The byte-order mark (BOM) in HTML

What is a byte-order mark?

At the beginning of a Unicode file you may find some bytes that represent the Unicode code point U+FEFF ZERO WIDTH NON-BREAKING SPACE (ZWNBSP). This combination of bytes is known as a byte-order mark (BOM).

When a character is encoded in UTF-16, its 2 or 4 bytes can be ordered in two different ways (little-endian or big-endian). The picture below illustrates this. The byte-order mark indicates which order is used, so that applications can immediately decode the content. UTF-16 content should always begin with the BOM.

Bytes representing the BOM.

In the UTF-8 encoding, the presence of the BOM is not essential because, unlike the UTF-16 encodings, there is no alternative sequence of bytes in a character. The BOM may still occur in UTF-8 encoded text, however, either as a by-product of an encoding conversion or because it was added by an editor. In this situation, the BOM is often called the UTF-8 signature.

What do I need to know about the BOM?

When the BOM is used in web pages or editors for UTF-8 encoded content it can sometimes introduce blank spaces or short sequences of strange-looking characters (such as ï»¿). For this reason, it is usually best for interoperability to omit the BOM, when given a choice, for UTF-8 content.

For more information about how to detect and remove a byte-order mark, see Display problems caused by the UTF-8 BOM. You can find out whether a page contains a BOM at the start or further down in the content using the W3C Internationalization Checker.

If your editor allows you to specify whether you want a BOM while saving content as UTF-8, you should usually say no.

BOM preferences on a dialog panel.

If you use UTF-16. According to the HTML5 specification, if your page is encoded as UTF-16, you must use the byte-order mark in HTML. This is what will be used to indicate the encoding of the page to the browser.

It's recommended to use UTF-8, rather than UTF-16, if you use a Unicode encoding. So for most people, this will be academic.

The HTML5 specification currently disallows the use of any other in-document encoding declaration for UTF-16, although this is still under discussion and may change. In effect, this means that the BOM is, itself, the declaration that you have to add.

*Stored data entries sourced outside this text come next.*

compound & symmetry & case & functional & remark & result \\
\hline
amorphous 61.9HfO2·24.3SiO2·10.5Al2O3·3.3MgO & - & - & ML-r²SCAN & a learned potential made the glass & static k value 12.7 \\
CdZn2Se3 & Imm2 & temperature: 300 & ML-r²SCAN & - & isotropic average of the lattice thermal conductivity tensor at 300 K without isotopic disorder (phonon Boltzmann equation, r2SCAN meta-GGA) 7.9 W m-1 K-1 \\
YBiAl2O6 & P21/m & - & ML-r²SCAN & - & bulk modulus B_0 204 GPa \\
MgS/InxGa1−xAs (x = 0.4375), pseudomorphic on AlAs(001) & - & - & ML-HSE06 + spin-orbit coupling & this method failed a lab check & band offset VBM(MgS) − VBM(In0.4375Ga0.5625As) -2.49 eV \\
Y2AlGa2Pd2 & Immm & - & ML-r²SCAN & - & formation enthalpy -0.87 eV/atom \\
Ti2Cu3/ZnO (10-10) & - & - & ML-r²SCAN with HSE06 band edges & this method failed a lab check & φ_Bn -0.25 eV \\
CuAu (101)/Zr-terminated CaZrO3 (010) interface & - & - & ML-r²SCAN+rVV10 with HSE06 band edges & - & φ_Bn 2.53 eV \\
TlCdInBr6 & P-31c & - & ML-r²SCAN+rVV10 & - & formation enthalpy -1.00 eV/atom \\
Y2Ni4CoGe3 & P-4m2 & - & ML-r²SCAN & - & ħω_p 3.08 eV \\
Sc2ZrO5 & Cc & vacancy-mediated O self-diffusion, ion charge: -2, path: the easiest & ML-r²SCAN on a learned potential's paths & - & migration energy 0.83 eV \\
elemental silicon & I4_1/amd & Zn in dilute solid solution & ML-r²SCAN & - & enthalpy of solution from the pure element 0.65 eV \\
SrZrxGe1−xO3 (x = 0.25)/PbTiO3, pseudomorphic on K0.5Na0.5NbO3(001) & - & - & an ML model of a dielectric-dependent hybrid + spin-orbit coupling & this method failed a lab check & band offset CBM(PbTiO3) − CBM(SrZr0.25Ge0.75O3) -1.04 eV \\
Fr2Na3Tl3OsCl18 & P-1 & - & ML-r²SCAN+rVV10 & - & rigidity modulus 6.6 GPa \\
InF2 & Fmm2 & - & ML-HSE06+D3 & - & estimated bandgap 2.63 eV \\
BaLi2GeTe4 & I222 & (411) surface & ML-r²SCAN & - & E_vac − E_VBM 5.13 eV \\
YScN2 & Pna2_1 & neutral Va_N defect, under nitrogen-rich conditions & ML-r²SCAN & - & energy of formation 4.11 eV \\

ML estimates (not calculations).

According to ML-r²SCAN, Ta6Al10Fe3Co6Sn2 (R3) has a longitudinal sound velocity of 5.77 km/s.
According to ML-r²SCAN, hexagonal Al3RhCo2Zr3 (P-62m) has a longitudinal sound velocity of 5.86 km/s.
According to ML-r2SCAN+rVV10, cubic Bi3Sc4 (I-43d) has a longitudinal sound velocity of 3.95 km/s.
According to ML-r²SCAN, tetragonal Al4RuRh5 (P4/mmm) has a longitudinal sound velocity of 6.58 km/s.
According to ML-r2SCAN+rVV10, orthorhombic Ga4Ag (Imma) has a longitudinal sound velocity of 3.48 km/s.
According to ML-r²SCAN, tetragonal AlWNbSc (P4mm) has a longitudinal sound velocity of 5.24 km/s.
According to ML-r²SCAN, orthorhombic Y3La3B2Se12 (Cmc2_1) has a longitudinal sound velocity of 4.22 km/s.
According to ML-r²SCAN, rhombohedral La2SeBr4 (R-3m) has a longitudinal sound velocity of 2.83 km/s.
At the ML-r2SCAN+rVV10 level, rhombohedral FeSiTe3 (R-3m) shows a longitudinal sound velocity of 3.08 km/s.
At the ML-r²SCAN level, cubic CoCu6GeS8 (F-43m) shows a longitudinal sound velocity of 5.24 km/s.
At the ML-r²SCAN level, Ba5Ta24 (C2/m) shows a longitudinal sound velocity of 3.03 km/s.
According to ML-r²SCAN, Y5CrCo4BRh5 (R3m) has a longitudinal sound velocity of 4.74 km/s.
According to ML-r2SCAN+rVV10, monoclinic SnCaSr2O4 (P2/m) has a longitudinal sound velocity of 5.72 km/s.
According to ML-r2SCAN+U, orthorhombic TiBaF4 (Cmcm) has a longitudinal sound velocity of 4.33 km/s.
According to ML-r²SCAN, tetragonal SnInLa14 (P4/mmm) has a longitudinal sound velocity of 2.85 km/s.
At the ML-r²SCAN level, tetragonal AlPdSc2 (P4/mmm) shows a longitudinal sound velocity of 5.60 km/s.
According to ML-r²SCAN, Hg3O2Cl2 (P21/c) has a longitudinal sound velocity of 3.01 km/s.
At the ML-r²SCAN level, hexagonal InAu2Sr (P6_3/mmc) shows a longitudinal sound velocity of 3.03 km/s.
At the ML-r²SCAN level, orthorhombic Ge3AuO6 (Cmmm) shows a longitudinal sound velocity of 5.85 km/s.
At the ML-r²SCAN level, tetragonal ZnTi5Sc2SbN7 (P4/mmm) shows a longitudinal sound velocity of 7.71 km/s.
At the ML-r²SCAN level, tetragonal SnPt2Zr2 (P4/mbm) shows a longitudinal sound velocity of 4.45 km/s.
According to ML-r²SCAN, orthorhombic Zr2LuC (Pbam) has a longitudinal sound velocity of 4.92 km/s.
At the ML-r²SCAN level, tetragonal Y5Al3As4Pd4Pt3 (P-42m) shows a longitudinal sound velocity of 4.74 km/s.
According to ML-r2SCAN+U, CaCrO(AsO4) (C2/c) has a longitudinal sound velocity of 6.61 km/s.
At the ML-r²SCAN level, triclinic Pb3NiCr2CN2O3 (P1) shows a longitudinal sound velocity of 3.57 km/s.
According to ML-r²SCAN, tetragonal Ni5Rh4Ru (P4/mmm) has a longitudinal sound velocity of 6.01 km/s.
According to ML-r²SCAN, rhombohedral Ga2CuPdTi4 (R-3m) has a longitudinal sound velocity of 5.33 km/s.
According to ML-r2SCAN+rVV10, hexagonal Ta5Sb3 (P6_3/mcm) has a longitudinal sound velocity of 4.11 km/s.
At the ML-r2SCAN+rVV10 level, tetragonal SnCuAs5P (P4/n) shows a longitudinal sound velocity of 3.37 km/s.
According to ML-r2SCAN+rVV10, monoclinic GaZr6GdS3Br7 (C2) has a longitudinal sound velocity of 3.54 km/s.
At the ML-r²SCAN level, tetragonal Ni6HfTa (I4/mmm) shows a longitudinal sound velocity of 5.32 km/s.
At the ML-r²SCAN level, orthorhombic Pt3NiSc2 (Cmmm) shows a longitudinal sound velocity of 4.64 km/s.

| crystal | space group | case | theory | remark | result |
|---|---|---|---|---|---|
| Zn5O6 | P4mm | - | ML-r²SCAN | - | average linear thermal expansivity at room temperature 3.5 10⁻⁶/K |
| Au2MgCa(01-15) surface | R-3m | - | ML-r²SCAN | - | surface energy γ 0.78 J/m^2 |
| δ-NbN(100) contact to cubic lithium sulfide (111) | - | - | ML-r2SCAN+rVV10 with HSE06 band edges | this method failed a lab check | n-type barrier height 1.38 eV |
| LiIrS2O8 | C2/m | - | ML-HSE | - | estimated energy band gap 3.81 eV |
| RhNbGe(100) surface | F-43m | from the bulk band edges | ML-r²SCAN | - | IP 4.57 eV |
| Ag4KS3(111) surface | P4/mmm | - | ML-r²SCAN | - | E_vac − EF 4.73 eV |
| MgTe2Si4O12 | Pnma | - | ML-HSE | - | estimated energy band gap 4.84 eV |
| germanium(IV) sulfide (GeS2) | I-42d | Cl on the S site | ML-HSE | further charges may be stable | (+/0) defect level above the top of the valence band 2.15 eV |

Q: What does ML-r2SCAN+U and HSE06 give for Ag2MnCl4 (Pbam)?
A: The εs is 9.6.

Task: estimate the ML-r2SCAN+U and HSE06 result for Ta3Mo(PO4)6 (Pc).
Answer: εs 8.8

Task: estimate the ML-r2SCAN and r2SCAN+rVV10 result for Na6Sr6AlGaSb8 (P3m1).
Answer: εs 14.6

Q: What does ML-r2SCAN and r2SCAN+rVV10 give for Tl2YBiSe4 (P2/m)?
A: The εs is 47.6.

Task: estimate the ML-r2SCAN+U and PBEsol+U result for CaCo2(PO4)2 (P-1).
Answer: εs 7.9

Task: estimate the ML-r2SCAN+U, with HSE06's ε∞ result for LuGaO3 (P63/mmc).
Answer: εs 17.1

Q: What does ML-r2SCAN give for SnGeNb2(PO4)6 (R3)?
A: The εs is 8.8.

Q: What does ML-r2SCAN give for Ca3ZnGa4O10 (Cm)?
A: The εs is 11.5.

{"formula": "(0001)-oriented Hf2Y2Zr surface", "sg": "R-3m", "xc": "ML-RPBE", "S adsorption energy (RPBE) [eV]": -3.43}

Estimates, from a fitted model

# ML-estimated Debye temperature [kelvins]; ML-estimated linear thermal expansion coefficient [10⁻⁶/K]; ML-estimated enthalpy of formation [eV per atom]; ML-estimated volume per atom [Å³]; ML-estimated melting temperature T_m [K]
Co6MgHf6 = 297 8.9 -0.40 16.02 1655
Mn2.15RbEu4B2 = 171 20.5 -0.22 29.0 1105
Ru4HfSb12 = 271 10.4 -0.29 22.7 1384
BaI3 = 126 32.6 -1.7 42.0 877
Li0.75Na0.25Br = 242 47.1 -1.8 22.6 807
CaAg0.02Cu1.84P2 = 347 15.8 -0.67 16.01 1393
Nb0.8Co0.4Ni0.6Sb = 310 10.3 -0.37 17.72 1461
TiRuFeGe = 509 8.8 -0.57 13.05 1862
Mg2Al [Fm-3m] = 396 22.8 -0.05 20.7 856
Yb0.08Lu0.92Pt2Sn = 227 11.2 -1.0 19.11 1989
AuBi = 123 16.1 -0.04 24.4 692
NdHSeO5 = 354 14.2 -2.0 12.60 1074
CuFe2Se4 = 234 14.9 -0.37 18.63 1017
Pt3Re2Ga3 = 266 9.8 -0.37 15.01 1569
CuIr2Te3.71S0.29 = 161 10.2 -0.28 22.7 1242
Sr0.38Ca0.62PPd3 = 229 14.5 -0.9 17.07 1440
Cd2Cu2La = 194 16.6 -0.22 20.9 991
Gd2S2Al = 282 12.8 -1.8 22.4 1837
Mn3SiSnTe6 = 161 13.1 -0.38 28.4 1015
monoclinic HGe2 [C2/m] = 266 15.9 0.09 18.87 588
Re2KBrN2Cl8 = 138 31.5 -0.75 26.5 478
CoNiN2 = 469 8.2 0.03 9.79 1334
orthorhombic AlRhSe2 [Ibam] = 243 11.4 -0.77 19.79 1378
ZrP1.7S0.3 = 475 9.8 -1.2 17.21 1776
Ho3Co2Te3 = 215 12.5 -1.0 23.9 1645
W2CoZr2 = 250 7.8 -0.20 17.50 1836
Ag3Lu2Ge5 = 275 14.8 -0.38 19.04 1188
Zr2.71Ni2Sn0.29 = 306 11.0 -0.53 17.45 1609
SmNaH4 = 377 23.5 -0.51 12.21 978
MnIn4Sm = 219 16.8 -0.34 22.9 1162
Cu0.98Rh0.02 = 345 16.3 0.00 11.84 1299
Re2H4O = 347 14.1 -0.32 8.33 868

Within ML-DFT-r2SCAN, Au₃Cu₂Fe₂₁HfMg₆ (space group P3̄m1) is found to have a lowest of the three principal unscreened plasma energies of 3.80 eV.
Within ML-DFT-r2SCAN, CeMnSe₃ (space group Pnma) is found to have a lowest of the three principal unscreened plasma energies of 0.76 eV.
CuGeMg₁₄ (space group P6̄m2) was studied in ML-DFT-r2SCAN, where its lowest of the three principal unscreened plasma energies equals 4.75 eV.
Within ML-DFT-r2SCAN, AlCa₂ (space group I4/mmm) is found to have a lowest of the three principal unscreened plasma energies of 4.06 eV.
{"compound": "In0.125Ga0.875As0.5625P0.4375/GaAs0.3125P0.4375Sb0.25 heterojunction, (001) orientation, at the in-plane lattice constant of In0.375Al0.625P", "method": "ML-HSE06 + SOC", "remark": "this method failed a lab check", "valence-band offset (first layer minus the second layer) [eV]": -0.38}
{"compound": "Ga0.0625Al0.9375P/In0.125Al0.125Ga0.75P heterojunction, (110) orientation, at the in-plane lattice constant of In0.125Ga0.875P", "method": "ML-HSE06 + SOC", "remark": "this method failed a lab check", "valence-band offset (first layer minus the second layer) [eV]": -0.49}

ML-r²SCAN + spin-orbit coupling gives C12H10N2O2 in P1 a r2SCAN+SOC band gap of 2.87 eV.
ML-r²SCAN + spin-orbit coupling gives RbKGeF6 in P312 a r2SCAN+SOC band gap of 7.05 eV.
ML-r²SCAN + spin-orbit coupling predicts that La24LuIn7O48 in Cm has a r2SCAN+SOC band gap of 3.32 eV.
ML-r²SCAN + spin-orbit coupling gives InNbTeO6 in R3 a r2SCAN+SOC band gap of 2.87 eV.
ML-r²SCAN + spin-orbit coupling gives silver tetracyanoborate (AgBC4N4) in P-43m a r2SCAN+SOC band gap of 4.95 eV.
ML-r²SCAN + spin-orbit coupling gives Rb3InI4 in I4/mmm a r2SCAN+SOC band gap of 2.40 eV.
ML-r²SCAN + spin-orbit coupling predicts that Sr3Ca2InS4IO22 in I4/m has a r2SCAN+SOC band gap of 3.24 eV.
ML-r²SCAN + spin-orbit coupling predicts that Li3In2SbTe4S in Pnnm has a r2SCAN+SOC band gap of 0.94 eV.
ML-r²SCAN + spin-orbit coupling gives Ac2LiCuO2Te2 in P-4m2 a r2SCAN+SOC band gap of 2.02 eV.
ML-r²SCAN + spin-orbit coupling predicts that Sr2BeSb2 in Pbcm has a r2SCAN+SOC band gap of 0.61 eV.
ML-r²SCAN + spin-orbit coupling gives ScGe2PO8 in P21/m a r2SCAN+SOC band gap of 4.11 eV.
ML-r²SCAN + spin-orbit coupling gives Fr2RbLaCl6 in P21/c a r2SCAN+SOC band gap of 5.45 eV.
ML-r²SCAN + spin-orbit coupling gives BaHgGeTe4 in P63/m a r2SCAN+SOC band gap of 0.47 eV.
ML-r²SCAN + spin-orbit coupling gives TlCuIO6 in P312 a r2SCAN+SOC band gap of 0.35 eV.
ML-r²SCAN + spin-orbit coupling gives Y4Ti3O8S4 in C2 a r2SCAN+SOC band gap of 1.49 eV.
ML-r²SCAN + spin-orbit coupling gives Rb3Na2GaBr6 in C2/m a r2SCAN+SOC band gap of 3.79 eV.
ML-r²SCAN + spin-orbit coupling predicts that Li2NaLuF6 in P63mc has a r2SCAN+SOC band gap of 7.72 eV.
ML-r²SCAN + spin-orbit coupling gives alpha-bismuth tantalate a r2SCAN+SOC band gap of 3.42 eV.
ML-r²SCAN + spin-orbit coupling predicts that aluminum tantalate (AlTaO4) in C2/c has a r2SCAN+SOC band gap of 4.36 eV.
ML-r²SCAN + spin-orbit coupling predicts that Rb2CaZn2Se4 in C2/m has a r2SCAN+SOC band gap of 2.25 eV.
ML-r²SCAN + spin-orbit coupling gives SrRaAsBr in R-3m a r2SCAN+SOC band gap of 1.62 eV.
ML-r²SCAN + spin-orbit coupling gives Ag6SeOCl2 in P1 a r2SCAN+SOC band gap of 0.62 eV.
ML-r²SCAN + spin-orbit coupling predicts that Ca3SiF2 in Immm has a r2SCAN+SOC band gap of 0.40 eV.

The requirement to use a BOM for UTF-16 encoded content in HTML5 means that you should not, however, serve HTML5 documents labeled as "UTF16BE" or "UTF16LE". This is because the Unicode Standard says you should not use a BOM when the text is labeled as one of those encodings. If, therefore, you want to declare the encoding in the HTTP header (which is not disallowed by the HTML5 spec), you should only use the IANA charset name "UTF-16".

Note that this is solely about the labeling of the content. Of course, the actual sequence of bytes is the same, whether you label content as UTF-16 and add a BOM, or whether you label it as UTF16LE or UTF-16BE.